> **AIM OF THE EXERCISE**
All entries below are to be copied precisely as they appear.

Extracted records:
###

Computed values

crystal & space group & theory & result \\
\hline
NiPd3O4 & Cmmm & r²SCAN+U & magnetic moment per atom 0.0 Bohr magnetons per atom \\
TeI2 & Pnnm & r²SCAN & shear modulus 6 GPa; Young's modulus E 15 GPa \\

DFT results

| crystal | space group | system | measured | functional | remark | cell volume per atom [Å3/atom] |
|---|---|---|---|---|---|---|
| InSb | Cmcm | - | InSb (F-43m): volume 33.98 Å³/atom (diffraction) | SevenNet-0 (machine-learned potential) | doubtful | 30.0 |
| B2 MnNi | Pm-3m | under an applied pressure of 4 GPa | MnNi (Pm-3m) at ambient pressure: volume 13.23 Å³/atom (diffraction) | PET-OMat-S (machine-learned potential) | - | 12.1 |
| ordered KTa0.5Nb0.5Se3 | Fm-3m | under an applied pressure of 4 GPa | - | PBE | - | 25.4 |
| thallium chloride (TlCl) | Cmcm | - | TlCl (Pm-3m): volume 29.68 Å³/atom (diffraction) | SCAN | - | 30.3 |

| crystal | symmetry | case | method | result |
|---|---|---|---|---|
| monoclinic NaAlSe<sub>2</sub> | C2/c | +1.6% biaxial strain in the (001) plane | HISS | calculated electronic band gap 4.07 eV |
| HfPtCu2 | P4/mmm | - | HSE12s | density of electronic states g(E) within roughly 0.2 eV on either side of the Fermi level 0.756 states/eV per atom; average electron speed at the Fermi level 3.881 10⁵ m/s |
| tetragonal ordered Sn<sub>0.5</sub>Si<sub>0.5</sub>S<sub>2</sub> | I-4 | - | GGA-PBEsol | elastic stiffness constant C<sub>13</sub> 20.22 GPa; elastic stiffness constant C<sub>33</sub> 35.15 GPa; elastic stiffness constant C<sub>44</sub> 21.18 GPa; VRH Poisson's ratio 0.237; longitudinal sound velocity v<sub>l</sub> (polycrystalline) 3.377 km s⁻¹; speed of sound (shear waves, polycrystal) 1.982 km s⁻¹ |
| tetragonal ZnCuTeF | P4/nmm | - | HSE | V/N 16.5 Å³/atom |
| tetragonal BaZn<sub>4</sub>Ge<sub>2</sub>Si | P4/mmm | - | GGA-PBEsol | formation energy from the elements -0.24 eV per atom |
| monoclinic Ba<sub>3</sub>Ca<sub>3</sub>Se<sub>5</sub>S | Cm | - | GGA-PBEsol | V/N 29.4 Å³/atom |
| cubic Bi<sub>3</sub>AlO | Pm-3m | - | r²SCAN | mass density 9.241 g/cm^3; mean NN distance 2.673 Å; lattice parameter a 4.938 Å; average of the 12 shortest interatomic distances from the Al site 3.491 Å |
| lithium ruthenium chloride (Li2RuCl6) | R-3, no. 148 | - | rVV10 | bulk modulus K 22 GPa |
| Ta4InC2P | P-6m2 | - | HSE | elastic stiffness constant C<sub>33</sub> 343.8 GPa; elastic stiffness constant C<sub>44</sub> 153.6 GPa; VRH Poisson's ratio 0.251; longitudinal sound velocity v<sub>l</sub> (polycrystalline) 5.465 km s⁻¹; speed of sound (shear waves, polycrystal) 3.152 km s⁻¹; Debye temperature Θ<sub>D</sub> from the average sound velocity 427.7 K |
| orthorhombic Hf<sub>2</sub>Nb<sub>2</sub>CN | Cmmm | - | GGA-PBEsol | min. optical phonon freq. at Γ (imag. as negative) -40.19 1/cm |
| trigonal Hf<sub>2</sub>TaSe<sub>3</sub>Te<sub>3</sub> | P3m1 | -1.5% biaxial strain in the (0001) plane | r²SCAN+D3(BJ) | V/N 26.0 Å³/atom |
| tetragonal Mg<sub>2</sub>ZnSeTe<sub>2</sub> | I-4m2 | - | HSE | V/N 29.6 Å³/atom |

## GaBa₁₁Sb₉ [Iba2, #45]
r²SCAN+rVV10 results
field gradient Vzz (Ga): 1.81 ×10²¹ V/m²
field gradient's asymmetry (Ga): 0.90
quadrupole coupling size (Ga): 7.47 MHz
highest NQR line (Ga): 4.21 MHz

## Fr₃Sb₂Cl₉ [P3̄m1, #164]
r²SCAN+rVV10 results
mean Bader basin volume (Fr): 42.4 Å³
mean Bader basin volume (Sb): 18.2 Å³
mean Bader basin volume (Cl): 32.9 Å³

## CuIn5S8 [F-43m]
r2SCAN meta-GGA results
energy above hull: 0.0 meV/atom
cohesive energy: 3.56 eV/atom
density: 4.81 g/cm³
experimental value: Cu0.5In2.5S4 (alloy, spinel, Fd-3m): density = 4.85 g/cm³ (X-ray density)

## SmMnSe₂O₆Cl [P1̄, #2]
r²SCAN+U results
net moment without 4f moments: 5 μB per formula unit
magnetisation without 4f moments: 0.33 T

###

> **ANSWER TO THIS EXERCISE**
Computed values

crystal & space group & theory & result \\
\hline
NiPd3O4 & Cmmm & r²SCAN+U & magnetic moment per atom 0.0 Bohr magnetons per atom \\
TeI2 & Pnnm & r²SCAN & shear modulus 6 GPa; Young's modulus E 15 GPa \\

DFT results

| crystal | space group | system | measured | functional | remark | cell volume per atom [Å3/atom] |
|---|---|---|---|---|---|---|
| InSb | Cmcm | - | InSb (F-43m): volume 33.98 Å³/atom (diffraction) | SevenNet-0 (machine-learned potential) | doubtful | 30.0 |
| B2 MnNi | Pm-3m | under an applied pressure of 4 GPa | MnNi (Pm-3m) at ambient pressure: volume 13.23 Å³/atom (diffraction) | PET-OMat-S (machine-learned potential) | - | 12.1 |
| ordered KTa0.5Nb0.5Se3 | Fm-3m | under an applied pressure of 4 GPa | - | PBE | - | 25.4 |
| thallium chloride (TlCl) | Cmcm | - | TlCl (Pm-3m): volume 29.68 Å³/atom (diffraction) | SCAN | - | 30.3 |

| crystal | symmetry | case | method | result |
|---|---|---|---|---|
| monoclinic NaAlSe<sub>2</sub> | C2/c | +1.6% biaxial strain in the (001) plane | HISS | calculated electronic band gap 4.07 eV |
| HfPtCu2 | P4/mmm | - | HSE12s | density of electronic states g(E) within roughly 0.2 eV on either side of the Fermi level 0.756 states/eV per atom; average electron speed at the Fermi level 3.881 10⁵ m/s |
| tetragonal ordered Sn<sub>0.5</sub>Si<sub>0.5</sub>S<sub>2</sub> | I-4 | - | GGA-PBEsol | elastic stiffness constant C<sub>13</sub> 20.22 GPa; elastic stiffness constant C<sub>33</sub> 35.15 GPa; elastic stiffness constant C<sub>44</sub> 21.18 GPa; VRH Poisson's ratio 0.237; longitudinal sound velocity v<sub>l</sub> (polycrystalline) 3.377 km s⁻¹; speed of sound (shear waves, polycrystal) 1.982 km s⁻¹ |
| tetragonal ZnCuTeF | P4/nmm | - | HSE | V/N 16.5 Å³/atom |
| tetragonal BaZn<sub>4</sub>Ge<sub>2</sub>Si | P4/mmm | - | GGA-PBEsol | formation energy from the elements -0.24 eV per atom |
| monoclinic Ba<sub>3</sub>Ca<sub>3</sub>Se<sub>5</sub>S | Cm | - | GGA-PBEsol | V/N 29.4 Å³/atom |
| cubic Bi<sub>3</sub>AlO | Pm-3m | - | r²SCAN | mass density 9.241 g/cm^3; mean NN distance 2.673 Å; lattice parameter a 4.938 Å; average of the 12 shortest interatomic distances from the Al site 3.491 Å |
| lithium ruthenium chloride (Li2RuCl6) | R-3, no. 148 | - | rVV10 | bulk modulus K 22 GPa |
| Ta4InC2P | P-6m2 | - | HSE | elastic stiffness constant C<sub>33</sub> 343.8 GPa; elastic stiffness constant C<sub>44</sub> 153.6 GPa; VRH Poisson's ratio 0.251; longitudinal sound velocity v<sub>l</sub> (polycrystalline) 5.465 km s⁻¹; speed of sound (shear waves, polycrystal) 3.152 km s⁻¹; Debye temperature Θ<sub>D</sub> from the average sound velocity 427.7 K |
| orthorhombic Hf<sub>2</sub>Nb<sub>2</sub>CN | Cmmm | - | GGA-PBEsol | min. optical phonon freq. at Γ (imag. as negative) -40.19 1/cm |
| trigonal Hf<sub>2</sub>TaSe<sub>3</sub>Te<sub>3</sub> | P3m1 | -1.5% biaxial strain in the (0001) plane | r²SCAN+D3(BJ) | V/N 26.0 Å³/atom |
| tetragonal Mg<sub>2</sub>ZnSeTe<sub>2</sub> | I-4m2 | - | HSE | V/N 29.6 Å³/atom |

## GaBa₁₁Sb₉ [Iba2, #45]
r²SCAN+rVV10 results
field gradient Vzz (Ga): 1.81 ×10²¹ V/m²
field gradient's asymmetry (Ga): 0.90
quadrupole coupling size (Ga): 7.47 MHz
highest NQR line (Ga): 4.21 MHz

## Fr₃Sb₂Cl₉ [P3̄m1, #164]
r²SCAN+rVV10 results
mean Bader basin volume (Fr): 42.4 Å³
mean Bader basin volume (Sb): 18.2 Å³
mean Bader basin volume (Cl): 32.9 Å³

## CuIn5S8 [F-43m]
r2SCAN meta-GGA results
energy above hull: 0.0 meV/atom
cohesive energy: 3.56 eV/atom
density: 4.81 g/cm³
experimental value: Cu0.5In2.5S4 (alloy, spinel, Fd-3m): density = 4.85 g/cm³ (X-ray density)

## SmMnSe₂O₆Cl [P1̄, #2]
r²SCAN+U results
net moment without 4f moments: 5 μB per formula unit
magnetisation without 4f moments: 0.33 T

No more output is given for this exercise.